ZENG Yan, QIU Xinfa, LIU Changming. Distributed modeling of evapotranspiration in the Yellow River basin[J]. Advances in Water Science, 2014, 25(5): 632-640.
Citation: ZENG Yan, QIU Xinfa, LIU Changming. Distributed modeling of evapotranspiration in the Yellow River basin[J]. Advances in Water Science, 2014, 25(5): 632-640.

Distributed modeling of evapotranspiration in the Yellow River basin

  • In the traditional models for areal evapotranspiration estimation, net radiation and its composition elements were generated by simulation of foreign empirical formulas or by interpolation of site observation data, which was one of the key reasons influencing the simulation accuracy of areal evapotranspiration. Using the developed models fitted by the meteorological observation data and the land surface albedo derived by remote sensing data, we achieved distributed modeling results of meteorological elements such as net radiation, air temperature, vapor pressure etc in the Yellow River basin.
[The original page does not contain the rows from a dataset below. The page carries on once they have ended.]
{"compound": "Ge2SiO6", "space_group": "P-421m", "method": "ML-r2SCAN with spin–orbit coupling", "conduction-band spin-splitting coefficient α [eV Å]": 0.0038}
{"compound": "monoclinic Bi1 Cd1 Nb1 O5", "space_group": "C2/c, no. 15", "method": "ML-r2SCAN with spin–orbit coupling", "conduction-band spin-splitting coefficient α [eV Å]": 0.0000}
{"compound": "monoclinic Ac2 K3 La1 S6", "space_group": "C2/m, no. 12", "method": "ML-r2SCAN with spin–orbit coupling", "conduction-band spin-splitting coefficient α [eV Å]": 0.0000}
{"compound": "orthorhombic Ag1 O6 Se2 Tm1", "space_group": "Pnma, no. 62", "method": "ML-r2SCAN with spin–orbit coupling", "conduction-band spin-splitting coefficient α [eV Å]": 0.0000}
{"compound": "tetragonal H1 La1 Li1 Sb1", "space_group": "P4/nmm, no. 129", "method": "ML-r2SCAN with spin–orbit coupling", "conduction-band spin-splitting coefficient α [eV Å]": 0.0000}
{"compound": "orthorhombic H5 Mn3 N2 Na1 O5", "space_group": "Pnnm, no. 58", "method": "ML-r2SCAN with spin–orbit coupling", "conduction-band spin-splitting coefficient α [eV Å]": 0.0000}
{"compound": "monoclinic Co2 O5 P1", "space_group": "C2/c, no. 15", "method": "ML-r2SCAN with spin–orbit coupling", "conduction-band spin-splitting coefficient α [eV Å]": 0.0000}
{"compound": "C4H5ErN2O7S", "space_group": "P21/c", "method": "ML-r2SCAN with spin–orbit coupling", "conduction-band spin-splitting coefficient α [eV Å]": 0.0000}
{"compound": "C6H3BrF5N", "space_group": "P-6m2", "method": "ML-r2SCAN with spin–orbit coupling", "conduction-band spin-splitting coefficient α [eV Å]": 0.0431}
{"compound": "monoclinic C4H7BrINAs2", "space_group": "Cc, no. 9", "method": "ML-r2SCAN with spin–orbit coupling", "conduction-band spin-splitting coefficient α [eV Å]": 0.1372}
{"compound": "orthorhombic Ag1 Li1 Nd1 O8 Y3", "space_group": "Cmmm, no. 65", "method": "ML-r2SCAN with spin–orbit coupling", "conduction-band spin-splitting coefficient α [eV Å]": 0.0000}
{"compound": "orthorhombic In2 Mg1 O6", "space_group": "Pmc2_1, no. 26", "method": "ML-r2SCAN with spin–orbit coupling", "conduction-band spin-splitting coefficient α [eV Å]": 0.0461}
{"compound": "Ta3NbBi2O12F2", "space_group": "P21/c", "method": "ML-r2SCAN with spin–orbit coupling", "conduction-band spin-splitting coefficient α [eV Å]": 0.0000}
{"compound": "tetragonal Br3 Na1 Se1", "space_group": "P-42_1c, no. 114", "method": "ML-r2SCAN with spin–orbit coupling", "conduction-band spin-splitting coefficient α [eV Å]": 0.1153}
{"compound": "GdYBiIO8", "space_group": "C2", "method": "ML-r2SCAN with spin–orbit coupling", "conduction-band spin-splitting coefficient α [eV Å]": 0.2459}
{"compound": "monoclinic C2H2Zn3S2N3", "space_group": "P2/c, no. 13", "method": "ML-r2SCAN with spin–orbit coupling", "conduction-band spin-splitting coefficient α [eV Å]": 0.0000}
{"compound": "trigonal Al1 Fr1 O8 S2", "space_group": "P-3, no. 147", "method": "ML-r2SCAN with spin–orbit coupling", "conduction-band spin-splitting coefficient α [eV Å]": 0.0000}
{"compound": "triclinic C5H16Cl2BiO9Se2", "space_group": "P-1, no. 2", "method": "ML-r2SCAN with spin–orbit coupling", "conduction-band spin-splitting coefficient α [eV Å]": 0.0000}
{"compound": "monoclinic Ag2 Na2 S4 Th1", "space_group": "C2/m, no. 12", "method": "ML-r2SCAN with spin–orbit coupling", "conduction-band spin-splitting coefficient α [eV Å]": 0.0000}
{"compound": "cubic Al3 Ga1 I2 O16 Rb6", "space_group": "Ia-3, no. 206", "method": "ML-r2SCAN with spin–orbit coupling", "conduction-band spin-splitting coefficient α [eV Å]": 0.0000}
{"compound": "monoclinic ZnH17C17N7O4", "space_group": "Cm, no. 8", "method": "ML-r2SCAN with spin–orbit coupling", "conduction-band spin-splitting coefficient α [eV Å]": 0.0407}
{"compound": "triclinic C12 F16 S2", "space_group": "P-1, no. 2", "method": "ML-r2SCAN with spin–orbit coupling", "conduction-band spin-splitting coefficient α [eV Å]": 0.0000}
{"compound": "monoclinic H1 La1 O1 Se1", "space_group": "P2_1/m, no. 11", "method": "ML-r2SCAN with spin–orbit coupling", "conduction-band spin-splitting coefficient α [eV Å]": 0.0000}
{"compound": "Ba2Ga4Se13", "space_group": "P21/c", "method": "ML-r2SCAN with spin–orbit coupling", "conduction-band spin-splitting coefficient α [eV Å]": 0.0000}
{"compound": "monoclinic Bi1 S3 Tl1 Zn1", "space_group": "P2_1/m, no. 11", "method": "ML-r2SCAN with spin–orbit coupling", "conduction-band spin-splitting coefficient α [eV Å]": 0.0000}
{"compound": "CsCaI2Br", "space_group": "P4/mmm", "method": "ML-r2SCAN with spin–orbit coupling", "conduction-band spin-splitting coefficient α [eV Å]": 0.0000}
{"compound": "Cs3BAs2", "space_group": "C2/c", "method": "ML-r2SCAN with spin–orbit coupling", "conduction-band spin-splitting coefficient α [eV Å]": 0.0000}
{"compound": "orthorhombic B1 Ba1 Bi1 F10", "space_group": "Pnma, no. 62", "method": "ML-r2SCAN with spin–orbit coupling", "conduction-band spin-splitting coefficient α [eV Å]": 0.0000}
{"compound": "trigonal Ag1 Ca1 Cl3", "space_group": "P-31m, no. 162", "method": "ML-r2SCAN with spin–orbit coupling", "conduction-band spin-splitting coefficient α [eV Å]": 0.0000}
{"compound": "monoclinic K2 N4 Ti1 U1", "space_group": "P2/m, no. 10", "method": "ML-r2SCAN with spin–orbit coupling", "conduction-band spin-splitting coefficient α [eV Å]": 0.0000}
{"compound": "orthorhombic Cl1 Ga1 S4 Sr3", "space_group": "Pnma, no. 62", "method": "ML-r2SCAN with spin–orbit coupling", "conduction-band spin-splitting coefficient α [eV Å]": 0.0000}
{"compound": "BiSbO2S", "space_group": "R3m", "method": "ML-r2SCAN with spin–orbit coupling", "conduction-band spin-splitting coefficient α [eV Å]": 0.9766}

The heterogeneity of land surface such as topography and land cover diversity was considered in these simulations. With confirmation that the complementary relationship between actual evapotranspiration and potential evapotranspiration is available on a basin-wide scale, distributed simulation of evapotranspiration in the Yellow River basin was generated by coupling the distributed modeling results of the above elements with the advection-aridity model which was founded on the complementary relationship theory. Comparison shows that the spatial distribution of the simulated annual evapotranspiration has a good consistency with the isograms which was derived by water balance and sub-region tests showed that the minimum relative error is 1.14%, the maximum is 26.80% and the whole river basin average is 1.50%. Furthermore, the simulated evapotranspiration indicts the details more fine. The integrated distributed model for areal evapotranspiration simulation was founded on the complementary relationship theory, which takes into account the feedback of regional evapotranspiration upon the near-surface layer atmosphere, and it is easy to use for only taking DEM data and conventional meteorological data as input.